It won’t matter for nearly 1 million NYC renters as landlords aren’t allowed to pass the costs on to them in rent controlled situations.

https://www.foxnews.com/opinion/mamdani-sides-tenants-new-york-landlords-get-crushed-rigged-housing-laws

As those tenants are likely on gas systems, they will have to stay on gas systems.

Allen Pettee
January 15, 2026 6:03 pm

I am a NY State resident (Rochester), and it is pathetic to observe the two energy/environmentalist left wing camps (one anti-CO2, and one anti-nukes) join forces to destroy NY State’s energy infrastructure. For Hochul to propose nukes to “save” the State is disingenuous when her and the previous administration and the State legislature have failed to address the energy crisis. Even last summer, a residential development in the Finger Lakes south of us wasn’t approved since the power company couldn’t guarantee power from the already stressed grid.

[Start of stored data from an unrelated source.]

First-principles data

According to r2SCAN+rVV10, CaAu2SnS4 in No. 23 has a mean electron effective mass of 0.45 electron masses.

At the r2SCAN+rVV10 level, C12H24MnN10O10 in No. 2 shows a mean electron effective mass of 20.00 electron masses.

At the r2SCAN level, BaRe2O8·H2O in No. 2 shows a mean electron effective mass of 19.00 electron masses.

At the r2SCAN+rVV10 level, SrLaBr5 in No. 11 shows a mean electron effective mass of 12.00 electron masses.

At the r2SCAN level, RbLiTiO3 in No. 63 shows a mean electron effective mass of 2.10 electron masses.

At the r2SCAN+rVV10 level, C16H14Cu2I2S2 in No. 2 shows a mean electron effective mass of 19.00 electron masses.

At the r2SCAN+rVV10 level, C18H14BrNO2S in No. 2 shows a mean electron effective mass of 20.00 electron masses.

According to r2SCAN, AgAuGa2S4 in No. 82 has a mean electron effective mass of 0.15 electron masses.

At the r2SCAN+U level, BaBe2MnF8 in No. 12 shows a mean electron effective mass of 0.60 electron masses.

At the r2SCAN+U level, W2O2(PO4)(P2O7) in No. 14 shows a mean electron effective mass of 7.30 electron masses.

According to r2SCAN+rVV10, Rb2CaThTe4 in No. 10 has a mean electron effective mass of 0.75 electron masses.

According to r2SCAN+rVV10, CuAlCr4Te8 in No. 216 has a mean electron effective mass of 1.20 electron masses.

At the r2SCAN+U level, NiGeF4 in No. 31 shows a mean electron effective mass of 5.60 electron masses.

According to r2SCAN, B2S3 in Cc has a mean electron effective mass of 0.72 electron masses.

At the r2SCAN level, BiBO3 in R-3c shows a mean electron effective mass of 0.88 electron masses.

At the r2SCAN+rVV10 level, C4H11BBrF4N in P21/m shows a mean electron effective mass of 3.80 electron masses.

According to r2SCAN+U+rVV10, CsCaMnBr5 in No. 15 has a mean electron effective mass of 2.10 electron masses.

At the r2SCAN level, TlNO3-III shows a mean electron effective mass of 3.40 electron masses.

According to r2SCAN+U, Ra3Ti3O8 in No. 2 has a mean electron effective mass of 1.40 electron masses.

At the r2SCAN+rVV10 level, Cs2MgBe2Se4 in C2/m shows a mean electron effective mass of 0.73 electron masses.

At the r2SCAN+rVV10 level, Ga3AsTe3 in No. 31 shows a mean electron effective mass of 0.23 electron masses.

According to r2SCAN+rVV10, C5H5BBrF4N in No. 15 has a mean electron effective mass of 3.60 electron masses.

At the r2SCAN+rVV10 level, MnGa2Te3S in No. 1 shows a mean electron effective mass of 0.65 electron masses.

According to r2SCAN+rVV10, C16H12NiO12 in No. 2 has a mean electron effective mass of 3.10 electron masses.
Calculated properties

formula  symmetry  theory  mean separation ⟨d⟩ between lithium and its 6 closest neighbors [Å]
monoclinic LiRuO3  #12  r2SCAN meta-GGA  2.078
Na3LiPo4Se4S4  C222  GGA-PBEsol  2.857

As the article says above, Hochul’s nukes push is too little too late.

January 15, 2026 10:13 pm

The Nuclear Reliability Backbone

The next time one of the usual crowd laud the “wind and solar” are reliable, remind them that even New York has finally agreed with sceptics that wind and solar are not, and can never be reliable.

Plus if New York has reliable electricity, why do they need to waste any more money on unreliable wind and solar?